A Masterclass in the creation of an Icon

‘Don’t let it be forgot, that once there was a spot, for one brief shining moment, that was known as Camelot’. The unconventional, poetic and expressionistic film ‘Jackie’ refers more than once to the lyric sang Richard Burton in the Broadway musical, one of JFK’s favourites, to describe glamorous, the shining moment that was the Kennedy presidency. Camelot, the word that evokes a world of mythological chivalry and beauty. A journalist in the film refers to the ‘spectacle’ of that time and in one of the most fascinating scenes Bobby Kennedy wonders if they will merely be remembered as the ‘beautiful people’. I cannot think of a Presidency in the US or any other Western democracy that comes close to matching the iconic glamour and mythology of the Kennedy administration and the poise and grace of its First Lady Jackie. As the Obamas leave office, Barrack and Michelle have left us whispers and echoes of that glittering period. Many historians point to the assassination and funeral of JFK, the two historical moments depicted in the film, as an epochal turning point, ushering in a new period of social and moral upheaval that ended the cohesiveness and stability of the immediate postwar period.

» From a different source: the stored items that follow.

According to HSE06, PtZrO4 (I41md, #109) has a volumetric mass density of 8.205 g cm⁻³, a mean nearest-neighbour distance of 2.004 Å, a lattice parameter a of 6.678 Å, a lattice parameter c of 6.359 Å and a mean distance d_avg of the 6 nearest atoms from the Zr site of 2.077 Å. At the PBEsol level, CdMnSc2C (P4/mmm, #123) (remark: not the ground state; doubtful) shows a volumetric mass density of 5.765 g cm⁻³, a mean nearest-neighbour distance of 2.246 Å, a lattice parameter a of 4.569 Å, a lattice parameter c of 3.715 Å and a mean distance d_avg of the 12 nearest atoms from the Cd site of 3.040 Å. According to r²SCAN, SnTi2SiO8 (Imm2, #44) has a volumetric mass density of 5.038 g cm⁻³, a mean nearest-neighbour distance of 1.864 Å, a lattice parameter a of 6.410 Å, a b lattice parameter of 6.421 Å, a lattice parameter c of 5.934 Å and a mean distance d_avg of the 6 nearest atoms from the Ti site of 1.967 Å. At the PBEsol level, NpLi3O4 (Fmmm, #69) shows a volumetric mass density of 6.480 g cm⁻³, a mean nearest-neighbour distance of 2.040 Å, a lattice parameter a of 6.277 Å, a b lattice parameter of 8.235 Å, a lattice parameter c of 12.76 Å and a mean first-shell distance at the Li site of 2.174 Å. At the HSE06 level, TlSeS (P21/c) shows a volumetric mass density of 5.852 g cm⁻³, a mean nearest-neighbour distance of 2.472 Å, a lattice parameter a of 5.283 Å, a b lattice parameter of 9.605 Å, a lattice parameter c of 7.055 Å and a conventional unit-cell parameter β of 90.15 degrees. According to PBEsol, Mg6Cd2Zn4Te3Se9 (Pm) has a volumetric mass density of 4.460 g cm⁻³, a mean nearest-neighbour distance of 2.550 Å, a lattice parameter a of 7.299 Å, a b lattice parameter of 4.227 Å, a lattice parameter c of 20.96 Å and a conventional unit-cell parameter β of 96.56 degrees. According to r²SCAN, Al9Cu4Pt2 (P-3m1, #164) has a volumetric mass density of 6.489 g cm⁻³, a mean nearest-neighbour distance of 2.462 Å, a lattice parameter a of 4.181 Å, a lattice parameter c of 15.00 Å and a mean distance d_avg of the 11 nearest atoms from the Pt site of 2.642 Å. At the r2SCAN+rVV10 level, Sn2H2Cl4 (P21/c, #14) shows a volumetric mass density of 3.217 g cm⁻³, a mean nearest-neighbour distance of 2.022 Å, a lattice parameter a of 7.534 Å, a b lattice parameter of 6.179 Å, a lattice parameter c of 8.830 Å and a conventional unit-cell parameter β of 106.8 degrees. At the r2SCAN+D3(BJ) level, C12H10Cl2CdN2O4 (P-1, #2) shows a volumetric mass density of 2.115 g cm⁻³, a mean nearest-neighbour distance of 1.269 Å, a lattice parameter a of 3.705 Å, a b lattice parameter of 6.529 Å, a lattice parameter c of 14.23 Å and a mean distance d_avg of the 6 nearest atoms from the Cd site of 2.539 Å. According to PBEsol, AlScSi2 (P-3m1, #164) has a volumetric mass density of 3.055 g cm⁻³, a mean nearest-neighbour distance of 2.516 Å, a lattice parameter a of 4.060 Å, a lattice parameter c of 9.755 Å and a mean distance d_avg of the 12 nearest atoms from the Sc site of 2.962 Å. According to r²SCAN, Hf4Pd2AgAu5 (I4mm) (I4mm order with 10% unlike pairs) has a volumetric mass density of 15.66 g cm⁻³, a mean nearest-neighbour distance of 2.837 Å, a lattice parameter a of 4.967 Å and a lattice parameter c of 17.36 Å. At the PBEsol level, U2KTe6 (Immm, #71) shows a volumetric mass density of 7.307 g cm⁻³, a mean nearest-neighbour distance of 3.094 Å, a lattice parameter a of 4.156 Å, a b lattice parameter of 6.047 Å, a lattice parameter c of 23.16 Å and a mean distance d_avg of the 4 nearest atoms from the Te site of 3.075 Å. At the r²SCAN level, ordered Mg0.8Zn0.2S (R-3m, #166) shows a volumetric mass density of 3.108 g cm⁻³, a mean nearest-neighbour distance of 2.578 Å, a lattice parameter a of 3.656 Å, a lattice parameter c of 44.72 Å and a mean distance d_avg of the 6 nearest atoms from the S site of 2.584 Å. When MnSrF6 (BaGeF6 type, R-3m) is measured, the density is 4.43 g/cm³ (powder, X-ray density). At the PBEsol level, MnSrF6 (P312, #149) shows a volumetric mass density of 3.493 g cm⁻³, a mean nearest-neighbour distance of 1.888 Å, a lattice parameter a of 5.300 Å, a lattice parameter c of 5.013 Å and a mean distance d_avg of the 6 nearest atoms from the Sr site of 2.417 Å. According to r²SCAN, Al3Ti5 (I4/mcm, #140) has a volumetric mass density of 3.956 g cm⁻³, a mean nearest-neighbour distance of 2.681 Å, a lattice parameter a of 10.40 Å, a lattice parameter c of 4.976 Å and a mean first-shell distance at the Ti site of 3.009 Å. According to r²SCAN, Mn3Hg3S4Te2 (P3m1) has a volumetric mass density of 5.902 g cm⁻³, a mean nearest-neighbour distance of 2.559 Å, a lattice parameter a of 4.251 Å, a lattice parameter c of 20.67 Å and a mean distance d_avg of the 4 nearest atoms from the Mn site of 2.548 Å. In experiments on RuAsS (arsenopyrite type, P21/c), the density is 7.08 g/cm³ (298 K, X-ray density). According to r²SCAN, RuAsS (P21, #4) has a volumetric mass density of 7.067 g cm⁻³, a mean nearest-neighbour distance of 2.341 Å, a lattice parameter a of 5.936 Å, a b lattice parameter of 5.922 Å, a lattice parameter c of 6.013 Å and a conventional unit-cell parameter β of 112.3 degrees. When PbS (phase not stated) is measured, the density is 7500 kg/m³ (cubic). At the r2SCAN+rVV10 level, PbS (lead(II) sulfide) (Amm2, #38) shows a volumetric mass density of 6.940 g cm⁻³, a mean nearest-neighbour distance of 2.732 Å, a lattice parameter a of 4.094 Å, a b lattice parameter of 10.06 Å, a lattice parameter c of 8.340 Å and a mean first-shell distance at the Pb site of 2.775 Å. At the PBEsol level, Ag2CdSTe (P3m1) shows a volumetric mass density of 6.847 g cm⁻³, a mean nearest-neighbour distance of 2.635 Å, a lattice parameter a of 4.332 Å, a lattice parameter c of 7.278 Å and a mean first-shell distance at the Ag site of 2.864 Å. At the PBEsol level, Cd4Mg6TeS3Se6 (Pm) shows a volumetric mass density of 4.053 g cm⁻³, a mean nearest-neighbour distance of 2.538 Å, a lattice parameter a of 7.313 Å, a b lattice parameter of 4.224 Å, a lattice parameter c of 17.32 Å and a conventional unit-cell parameter β of 97.95 degrees. According to r2SCAN+rVV10, CaH2S2 (P-3m1, #164) has a volumetric mass density of 1.858 g cm⁻³, a mean nearest-neighbour distance of 1.643 Å, a lattice parameter a of 4.339 Å, a lattice parameter c of 5.821 Å and a mean distance d_avg of the 6 nearest atoms from the Ca site of 2.841 Å. At the r2SCAN+rVV10 level, HfSi4C3Ge2 (Imm2, #44) shows a volumetric mass density of 5.389 g cm⁻³, a mean nearest-neighbour distance of 2.012 Å, a lattice parameter a of 3.141 Å, a b lattice parameter of 3.308 Å, a lattice parameter c of 28.00 Å and a mean distance d_avg of the 2 nearest atoms from the Hf site of 2.142 Å. At the PBEsol level, Sr2Pt3Ag4 (Fmmm) shows a volumetric mass density of 11.18 g cm⁻³, a mean nearest-neighbour distance of 2.819 Å, a lattice parameter a of 5.392 Å, a b lattice parameter of 9.431 Å, a lattice parameter c of 13.93 Å and a mean distance d_avg of the 8 nearest atoms from the Pt site of 2.774 Å. According to r²SCAN, V2GeO6 (C2/m, #12) (ferromagnetic (010) planes stacked antiferromagnetically) has a volumetric mass density of 4.902 g cm⁻³ and a mean nearest-neighbour distance of 1.895 Å.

| Formula | Space group | Case | Functional | Remark | Result | experiment |
|---|---|---|---|---|---|---|
| anti-ThCr2Si2-type Gd2BiO2 | - | (001) biaxial strain, ε = +2% | PBEsol | - | a 3.948 angstrom; c-axis lattice parameter 13.30 angstrom; D_calc 8.898 g/cm3; average distance from each atom to its closest neighbor 2.521 angstrom; minimum first-shell distance around Gd 2.258 angstrom; distance from gadolinium to the furthest atom in its first coordination sphere 2.258 angstrom | unstrained Gd2BiO2 (I4/mmm): a = 3.918 Å (powder) |
| orthorhombic AgSb | Amm2, #38 | - | r²SCAN+SOC | - | near-Fermi-level density of states (DOS, window half-width ≈ 0.2 eV) 0.461 states/eV per atom | - |
| TiCu2Ir | Pmm2 | - | PBEsol | without LO-TO splitting | highest phonon wavenumber at q = 0 (without LO–TO splitting) 291 1/cm | - |
| hexagonal MgB2 | - | - | r2SCAN | - | calculated band gap E_g 0.00 eV | band gap = 0 eV (a metal, no gap) |
| rhombohedral GdTlS2 | R-3m, #166 | - | HSE06 | - | max. atomic spin moment m_s 7.019 μB | - |
| vacancy-ordered double perovskite Cs2TeCl6 | Fm-3m, #225 | - | PET-OMAD-S (machine-learned potential) | - | volume 31.6 A^3/atom | volume = 31.65 Å³/atom (diffraction) |
| Sr4SnTe5 | I4/mmm | -1.5% uniaxial strain along [001] | GW (G0W0@PBE) | - | calculated lowest direct bandgap 1.230 eV | - |
| monoclinic Cu2Te2S | C2/m, #12 | (001) biaxial strain, ε = -3% | SOGGA | - | volume 21.2 A^3/atom | - |
| ZrTe | P-6m2 | +1.5% uniaxial strain along [11-20] | N12-SX | - | near-Fermi-level density of states (DOS, window half-width ≈ 0.2 eV) 0.079 states/eV per atom; energy difference ΔE with respect to the unstrained lattice 1.712 meV per atom; uniaxial stress σ (positive in tension) 1.466 GPa | - |
| orthorhombic Ca2Au3Ga | Pmm2, #25 | - | HSE06 | - | calculated band gap E_g 0.00 eV | - |
| monoclinic BiNbO4 | C2/c, #15 | (001) biaxial strain, ε = -2% | HSE06 | - | calculated band gap E_g 3.72 eV | unstrained BiNbO4 (phase not stated): band gap = 2.6 eV |
| TaRh2 | P21/m | - | PBEsol | - | volume 14.8 A^3/atom | - |
| hcp Ba | P63/mmc | started as hcp | PBEsol | - | near-Fermi-level density of states (DOS, window half-width ≈ 0.2 eV) 1.549 states/eV per atom; Voigt–Reuss–Hill shear modulus 4.16 GPa; Hill-averaged Young's modulus 10.72 GPa; structural energy difference ΔE relative to the bcc phase 13.48 meV per atom | Ba (BCC, Im-3m): Young's modulus = 12.4 GPa (298 K); Ba (bcc, Im-3m): shear modulus = 4.9 GPa |
| Ir2Cd3 | P-3m1 | on the lattice of Ir2In3 | r2SCAN | - | calculated band gap E_g 0.00 eV | - |
| Cd2HgZn3S6 | P3m1 | -2% biaxial strain in the (10-10) plane | Stillinger-Weber (force field) | - | energy difference ΔE with respect to the unstrained lattice 8.306 meV per atom; mean in-plane stress σ_∥ (positive = tensile) -3.059 GPa | - |
| tetragonal Co2AlGe | P4/mmm, #123 | - | HSE12s | - | total magnetic moment per atom 0.54 μB per atom | - |
| orthorhombic Sr2SnO4 | Cmce, #64 | at 10 gigapascals | r²SCANh+SOC | - | volume 13.8 A^3/atom | - |
| orthorhombic CsNa2SbSe2S2 | Fmm2, #42 | - | r²SCAN+SOC | - | electron effective mass m* 0.95 m_0 | - |
| orthorhombic Cu5Ag3 | Amm2, #38 | - | r2SCAN | - | volume 13.7 A^3/atom | - |
| WRh2Al | P4/mmm | - | HSE06 | - | heat of formation -0.77 eV/atom | - |
| rhombohedral SrGaB2O6 | R-3, #148 | (0001) biaxial strain, ε = -1% | HSE06 | - | near-Fermi-level density of states (DOS, window half-width ≈ 0.2 eV) 0.536 states/eV per atom; energy difference ΔE with respect to the unstrained lattice 1.384 meV per atom; mean in-plane stress σ_∥ (positive = tensile) -2.130 GPa | - |
| monoclinic Li3H3I2ClBr3 | Cm, #8 | - | r2SCAN | - | electron effective mass m* 0.51 m_0 | - |
| tetragonal ZrNb2Mo | P4/mmm, #123 | - | PET-OMat-S (machine-learned potential) | - | C44 24.46 GPa; Poisson's ratio from the Hill-averaged bulk and shear moduli 0.384; aggregate compressional wave velocity V_P 4.775 km s⁻¹; shear sound speed (polycrystalline) 2.073 km s⁻¹; Debye temperature from elastic constants 262.3 K | - |
| trigonal V6Sn2O | P-3m1, #164 | - | LDA | doubtful: it includes the strain energy of another functional's geometry | heat of formation -0.60 eV/atom | - |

This nature of the ‘icon’ and ‘myth’ versus the reality becomes the central theme of the film as Jackie, at face value, tries to maintain Jack’s legacy by orchestrating a funeral that matches Lincoln’s but as the film reveals is also crafting her own legacy. Jackie an intensely private woman is shown both in her public iconic persona in the first televised tour of the White House in 1961 and then in her moments of shock and despair after the assassination. Natalie Portman, in one of the best performances of the year, expertly navigates the vast gulf between what the public saw and who she really was. The film is structured around an interview with a journalist in the time after the funeral in which she crafts her legacy. There are moments where she explains the importance of her role in preserving the art and artefacts of the White House poetically describing how artefacts and art survive long after our deaths and create our legacy.

The film contrasts her adversarial sparing with the journalist in search of a ‘story’, moulding and projecting her iconic image, with her intensely private and revealing conversation with a Catholic priest in which she reveals her doubt, frailty and deep sadness. To the journalist she states things like ‘I don’t smoke’ while holding a cigarette and ‘don’t for one minute think I’ll let you publish that’. This contrasts to the words she says to the priest ‘people like to believe in fairytales’ and ‘sometimes the men we read about on the page are more real than the ones standing next to you’. Jack was flawed and so was Jackie and yet the film shows a heartbroken woman who knew how to maintain and insure that the legacy they had created together would persevere. Do we really want the truth? There is so much that is unknown about the assassination, about Jack and especially the private Jackie. We say we want truth but truly crave the myth. Ultimately the mask becomes more real than what is beneath. There is not better suited medium to capture the nature of the ‘icon’ than film a medium that is a machine for creating myth, stars and dreams. The very film Jackie itself is at a meta level doing what Jackie in the film does. It reveals aspects of the truth ultimately creating and maintaining the beautiful myth.